This is the mail archive of the
gcc-patches@gcc.gnu.org
mailing list for the GCC project.
Re: [PATCH] Some middle-end improvements for bitfield handling
On Tue, Jun 29, 2004 at 02:46:46PM -0600, Roger Sayle wrote:
> > * simplify-rtx.c (simplify_binary_operation): Simplify
> > ((A & N) + B) & M -> (A + B) & M if M is pow2 minus 1 constant and
> > N has at least all bits in M set as well.
> >
> > * expr.c (expand_assignment): Optimize += or -= on a bit field in
> > most significant bits.
> >
> > * gcc.c-torture/execute/20040629-1.c: New test.
>
> This is OK for mainline. Could you try these changes on the testcases
> given in PR tree-optimization/15310, and see if that PR can be closed?
Didn't know we have PRs for just about everything ;)
Both testcases are optimized into addl $2, sdata(%rip); ret on x86-64
with this patch.
> Your new test is case is a bit more cyptic that it needs to be.
> You'll need to change the '#include "n.c"' to be "20040629-1.c"

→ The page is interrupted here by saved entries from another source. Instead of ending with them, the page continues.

{"compound": "BaGeO3 (001)/SrTiO3 (100) interface", "method": "ML-r2SCAN+rVV10 with HSE06 band edges", "E_v(BaGeO3) - E_v(SrTiO3) [eV]": -1.02}
{"compound": "BaSe (100)/ZrTe (10-10) junction", "method": "ML-r2SCAN+rVV10", "remark": "this method failed a lab check", "work of interfacial separation [J/m²]": 0.36}
{"compound": "HgZnSi2As4", "space_group": "I-4, No. 82", "system": "vacancy on the silicon sublattice", "method": "ML-HSE06 hybrid DFT", "remark": "further charges may be stable", "trap level E_t − E_v (0/+) [eV]": 0.31}
{"compound": "(211)-oriented ZrSi3 surface", "space_group": "Ia-3d, No. 230", "method": "ML-r2SCAN meta-GGA", "work function Φ [eV]": 4.29}
{"compound": "Cl in Al at 400 K", "method": "ML-r2SCAN meta-GGA", "Gibbs energy of GB segregation [eV]": -1.40}
{"compound": "K-terminated KMgF3 (001) (cubic perovskite type)–Os (0001) interface", "method": "ML-r2SCAN+rVV10 with HSE06 band edges", "Schottky barrier height for electrons [eV]": 6.05}
{"compound": "Li4SnO4", "space_group": "Cmcm", "method": "ML-HSE06 hybrid DFT", "clamped-ion dielectric permittivity ε(∞)": 2.94}
{"compound": "Pt(111) on BaWO4(001) (scheelite structure)", "method": "ML-r2SCAN+rVV10", "remark": "this method failed a lab check", "work of separation (WoS) [J/m²]": 0.69}
{"compound": "MgSnP2", "space_group": "I-42d, No. 122", "system": "magnesium vacancy migration, ion charge: 2, path: the easiest", "method": "ML-r2SCAN on a learned potential's paths", "activation barrier for hopping [eV]": 1.00}
{"compound": "gallium niobate (GaNbO4)", "space_group": "I4_1/a, No. 88", "method": "ML-r2SCAN meta-GGA", "compression modulus [GPa]": 224}
{"compound": "Tb3CoGeS7", "space_group": "P6_3, No. 173", "method": "ML-r2SCAN meta-GGA", "formation enthalpy [eV/atom]": -1.67}
{"compound": "amorphous 89SiO2·6SrO·5MgO", "method": "an ML model of a learned potential", "ρ [g/cm³]": 2.35}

* cubic CdSe(110) covered by apatite Ca5P3O12F(0001): ML-r2SCAN+rVV10 with HSE06 band edges valence offset (film less substrate) -2.09 eV
* single-layer HfS2 supported on Co(0001): ML-r2SCAN+rVV10 unrelaxed work of separation 1.17 J/m²
* YMo7Pd8 (space group Pmma, No. 51), Pd_Mo + Mo_Pd antisite pair, charge: 0: ML-r2SCAN meta-GGA energy to exchange two nearby atoms 0.62 eV
* BiFe3O6(001) slab (space group P21/c, No. 14), from the bulk band edges: ML-HSE06 hybrid DFT ionization potential 5.96 eV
A fitted model's guesses for known or invented materials (not simulated directly).

When monoclinic AlMo₃N₅ (space group #12) is calculated with ML-HSE06, the estimated band gap is 0.00 eV. We ran ML-r2SCAN on CrAuAl2 (space group P4/mmm) (remark: without LO-TO splitting) and found that its highest Γ-point phonon frequency is 317 cm^-1. When a-Ge₀.₂₇As₀.₁₂Se₀.₆₁ is calculated with ML-r²SCAN+D3 (remark: a learned potential made the glass), the formation energy is -0.13 eV per atom. We ran ML-r2SCAN on tetragonal ordered SiS₀.₅Te₁.₅ (space group #118) and found that its estimated band gap is 0.72 eV. We ran ML-r²SCAN+rVV10 with HSE06 band edges on In(001)/monolayer SnS₂ (remark: this method failed a lab check) and found that its electron Schottky barrier is 0.20 eV. When orthorhombic Nb₄MoRu₃ (space group #47) is calculated with ML-r2SCAN, the modulus of elasticity in shear is 86 GPa. When K2NaCrO4 (space group I-4) is calculated with ML-r²SCAN+U, the bulk modulus is 42.0 GPa. When orthorhombic Ag₃Sn(001) with a hexagonal AlN(101̄0) overlayer, lattice match 3 is calculated with ML-r²SCAN+rVV10 (remark: this method failed a lab check), the ideal work of separation is 1.44 J m-2.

Estimates, from a fitted model

# ML-estimated Debye θ [K]; ML-estimated highest zone-centre phonon frequency [THz]
SmPAu: 259 7.86
Al0.78Ga0.22As: 373 11.3
In0.01Ga0.99Sb: 268 6.81
Bi3IrMn: 110 5.43
NdGeAg (P63mc): 284 5.98
Nb20.4Mo0.75Ru4.95Ge3.9: 403 9.00
Bi2Cu2YS2O4: 259 16.8
Tl2Ba2Ge2Se7: 156 8.52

Crystal & Symmetry & Theory & Remark & Estimated band-gap energy [eV] \\
\hline
cubic PbMgCr4Se8 & F-43m & ML-HSE06 & - & 0.21 \\
trigonal RbTlPuBr6 & P-31c & ML-HSE06 & - & 1.60 \\
orthorhombic KPO2F2 (potassium difluorophosphate) & Pnma & ML-HSE06 & - & 7.37 \\
trigonal SrCa3S2O2 & P3m1 & ML-HSE06 & - & 3.85 \\
GaLa3N4 & P-4m2 & ML-HSE06 & - & 1.02 \\
trigonal Ra5HgTa24O66 & P321 & ML-HSE06 & - & 4.34 \\
hexagonal Cs3V2I9 & P63/mmc & ML-HSE06 & - & 1.48 \\
monoclinic Rb3Ce2YS6 & C2/m & ML-HSE06 & - & 3.01 \\
orthorhombic GeTm11O24 & Immm & ML-HSE06 & 4f levels left out & 0.14 \\
Cu2HfS3 & P31c & ML-HSE06+D3 & - & 1.56 \\
cubic Ni2CoO4 & Fd-3m & ML-HSE06 & - & 0.04 \\
Ti2WCo & P4/mmm & ML-HSE06 & - & 0.00 \\
monoclinic SrZrGe & P21/c & ML-HSE06 & - & 0.00 \\
CsAg2VSe3S & P1 & ML-DD-r2SCANH with spin-orbit coupling & - & 1.82 \\
MgBeGe & F-43m & ML-HSE06 & - & 0.32 \\
tetragonal Th2O3Se & P4/nmm & ML-HSE06 & - & 2.83 \\
Pb4Sn3TiO12 & Pc & ML-HSE06 & - & 3.41 \\
La8P3Se4S & R-3m & ML-HSE06 & - & 0.00 \\
NaGe3N4 & Pbca & ML-HSE06 & - & 3.72 \\
triclinic C10H12INO6S & P1 & ML-HSE06 & - & 4.45 \\
tetragonal MgRuTeO6 & P42nm & ML-HSE06 & - & 2.27 \\
monoclinic Ag4CdGe2S7 & Cc & an ML model of an optimally tuned hybrid with spin-orbit coupling & - & 2.20 \\
Mg3ZnOF6 & Cmmm & ML-HSE06 & - & 5.83 \\
orthorhombic Nb2PtAu & Cmmm & ML-HSE06 & - & 0.00 \\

Output of a DFT surrogate for known or invented materials:

amorphous La74Ti23Si3 oxide
functional: ML-DFT (r2SCAN)
remark: a learned potential made the glass
static dielectric constant: 24.5

amorphous 72.3La2O3-21.4TiO2-6.2Y2O3 (mol%)
functional: ML-DFT (r2SCAN)
remark: a learned potential made the glass
static dielectric constant: 25.4

amorphous 33.6La2O3-22.7Ta2O5-43.8HfO2 (mol%)
functional: ML-DFT (r2SCAN)
remark: a learned potential made the glass
static dielectric constant: 21.3

a-Si87H8O5 (mass density 2.481 g cm⁻³)
functional: ML-DFT (r2SCAN)
remark: a learned potential made the glass
static dielectric constant: 16.6

a-B0.46Si0.4Hf0.14O0.513N0.838
functional: ML-DFT (r2SCAN)
remark: a learned potential made the glass
static dielectric constant: 7.7

a-Ge18As15Se67
functional: ML-DFT (r2SCAN)
remark: a learned potential made the glass
static dielectric constant: 8.6

amorphous Si64Ca36 oxynitride with 9% N
functional: ML-DFT (r2SCAN)
remark: a learned potential made the glass
static dielectric constant: 7.8

a-Al0.68La0.21Si0.11O0.622N0.622
functional: ML-DFT (r2SCAN)
remark: a learned potential made the glass
static dielectric constant: 13.7

amorphous 46ZrO2·40HfO2·14GeO2
functional: ML-DFT (r2SCAN)
remark: a learned potential made the glass
static dielectric constant: 19.3

amorphous 90Y2O3·6Al2O3·4La2O3
functional: ML-DFT (r2SCAN)
remark: a learned potential made the glass
static dielectric constant: 18.1

amorphous 77.9SiO2-16.3La2O3-5.8ZrO2 (mol%)
functional: ML-DFT (r2SCAN)
remark: a learned potential made the glass
static dielectric constant: 9.6

amorphous 61BaO-39HfO2 (mol%)
functional: ML-DFT (r2SCAN)
remark: a learned potential made the glass
static dielectric constant: 15.5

Predictions of a model fitted to DFT for real and hypothetical materials

At the ML-r²SCAN level, Ba$_{2}$CaTa$_{2}$SnO$_{9}$ (P$\bar{3}$m1, No. 164) (remark: without LO-TO splitting) shows a top optical phonon of 840 cm-1. At the ML-r2SCAN+rVV10 level, a-Hf$_{0.54}$Al$_{0.23}$Si$_{0.23}$O$_{1.19}$N$_{0.46}$ (remark: a learned potential made the glass) shows a formation energy of -2.8 eV/atom. At the ML-r²SCAN level, LaAlN2 (P-1) shows an electronic permittivity of 6.4. According to ML-r2SCAN+rVV10, ZnBeI$_{4}$ (I222, No. 23) has a mean electron mass of 0.8 m_e. According to ML-r2SCAN with HSE06 band edges, a chlorine antisite on the oxygen site ($\mathrm{Cl_{O}}$) in Rb$_{2}$Bi$_{2}$(SeO$_{3}$)$_{3}$Cl$_{2}$ (Cm, No. 8) (remark: further charges may be stable) has a transition level above valence band (0/-1) of 2.6 eV. According to ML-r2SCAN+rVV10, rhombohedral Pt$_{2}$Te$_{3}$ (0001)/hexagonal SrIn$_{2}$P$_{2}$ (0001) (remark: this method failed a lab check) has a work of separation of 0.9 J/m². According to ML-HSE06, the (201) SnGe$_{2}$O$_{5}$ surface (Cmmm, No. 65) (from the bulk band edges) has an ionization energy of 6.1 eV. According to ML-r2SCAN+rVV10 with HSE06 band edges, cubic tantalum nitride (100) on a monoclinic gallium oxide (100) substrate (remark: this method failed a lab check) has an electron barrier of -0.1 eV. At the ML-r2SCAN+rVV10 level, a-Ge$_{4}$Te$_{32}$Se$_{64}$ (at.%) (remark: a learned potential made the glass) shows a Young's modulus of 15 GPa. According to ML-r²SCAN, the (100) ReSi$_{15}$C$_{16}$ surface (Cm, No. 8) has a surface energy of 2.4 J/m2. According to ML-r2SCAN+rVV10, K$_{2}$As$_{2}$Se$_{3}$S (P1, No. 1) has a hole mass of 2.3 m_e. At the ML-r²SCAN level, the (100) surface of Ca2Au3Ga2 (C2/m) shows an adsorption energy of CO by r2SCAN of -0.8 eV. According to ML-r2SCAN+rVV10 with HSE06 band edges, osmium (0001) deposited on rock salt-structured strontium oxide (001) has an electron barrier of 2.8 eV. At the ML-r²SCAN level, the yttrium antimonide/cadmium selenide (10$\bar{1}$0) metal-semiconductor junction shows an interface energy of -0.8 J/m². According to ML-r²SCAN, the (10$\bar{1}$7) Zr$_{3}$Ti$_{12}$As$_{4}$N$_{2}$ surface (R$\bar{3}$m, No. 166) has a surface energy of 1.8 J/m2. At the ML-r2SCAN+rVV10 with HSE06 band edges level, yttrium (0001) deposited on zircon-structured yttrium orthovanadate (110) shows an electron barrier of 0.3 eV. At the ML-r2SCAN+rVV10 level, B$_{22}$H$_{20}$Br$_{2}$N$_{4}$O$_{6}$Mo$_{2}$ (P$\bar{1}$, No. 2) shows a mean electron mass of 10 m_e. At the ML-r2SCAN+rVV10 level, Al1 Ga6 In1 Sb8 (Cm) (remark: without LO-TO splitting) shows a top optical phonon of 305 cm-1. At the ML-r²SCAN level, K$_{3}$LiFeH$_{6}$ (R$\bar{3}$m, No. 166) shows an energy of formation of -0.3 eV/atom. At the ML-RPBE level, the (10$\bar{1}$2) Zr$_{5}$AuBi$_{3}$ surface (P6$_{3}$/mcm, No. 193) shows an adsorption energy of OH by RPBE of -2.0 eV. According to ML-r2SCAN with HSE06 band edges, IrSi on β-Ga2O3(001) (remark: this method failed a lab check) has an electron barrier of 0.5 eV. According to ML-r²SCAN, BeTiN2 (Pbcm) has an energy of formation of -1.4 eV/atom. According to ML-DD-RSH-CAM, a gallium interstitial ($\mathrm{Ga_{i}}$) in ordered Ga$_{0.5}$Al$_{0.5}$F$_{3}$ (Fm$\bar{3}$m, No. 225) (remark: further charges may be stable) has a transition level above valence band (0/-1) of 9.3 eV. At the ML-r2SCAN+rVV10 level, C24H38N8O8 (P-1) shows a hole mass of 13 m_e.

Surrogate-model predictions for materials that may not exist.

ML-r2SCAN meta-GGA gives KIO in I4/mmm, tetragonal an electron effective mass m* of 0.7 mₑ.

Sorry for that, I noticed it too shortly after mailing the patch,
though did not think it needs a repost.
> to recursively include itself, and you seem to be using "T" both as
> a macro and as the name of a structure. All good stuff to stress
Fixed, bootstrapped/regtested on i686 {c,c++,fortran,java,objc} and
{x86_64,ppc,ppc64,s390,s390x,ia64} {c,c++,fortran}, commited.
Looking through the mails which lead to PR 15310, your one-bit
bitfield handling could be doable with a smallish change to
expand_assignment too. Just handle bitsize == 1 with constant
TREE_OPERAND (from, 1) in addition to count + bitsize == GET_MODE_BITSIZE ().
Shall I prepare a patch for that?
Another optimization would be to use ROTATE instructions if available:
struct S { unsigned int i : 6, j : 11, k : 15; } b;
void plus2 (unsigned int x)
{
b.j += x;
}
GCC after my commit compiles this into:
movl b(%rip), %edx
movl %edx, %eax
andl $-131009, %edx
shrl $6, %eax
addl %edi, %eax
andl $2047, %eax
sall $6, %eax
orl %eax, %edx
movl %edx, b(%rip)
ret
on x86_64, while:
movl b(%rip), %eax
sall $21, %edi
roll $15, %eax
addl %edi, %eax
rorl $15, %eax
movl %eax, b(%rip)
ret
is 12 bytes shorter and on my Hammer the same number of ticks,
on P4 similar 32-bit code is 4 ticks faster.
Not sure if it wouldn't be better to expose bitfields operations
alreary during gimplification or somewhere in the middle of tree-ssa
passes though, i.e. rtl expanders would only see shifting/masking etc.
and tree-ssa passes could already optimize.
Jakub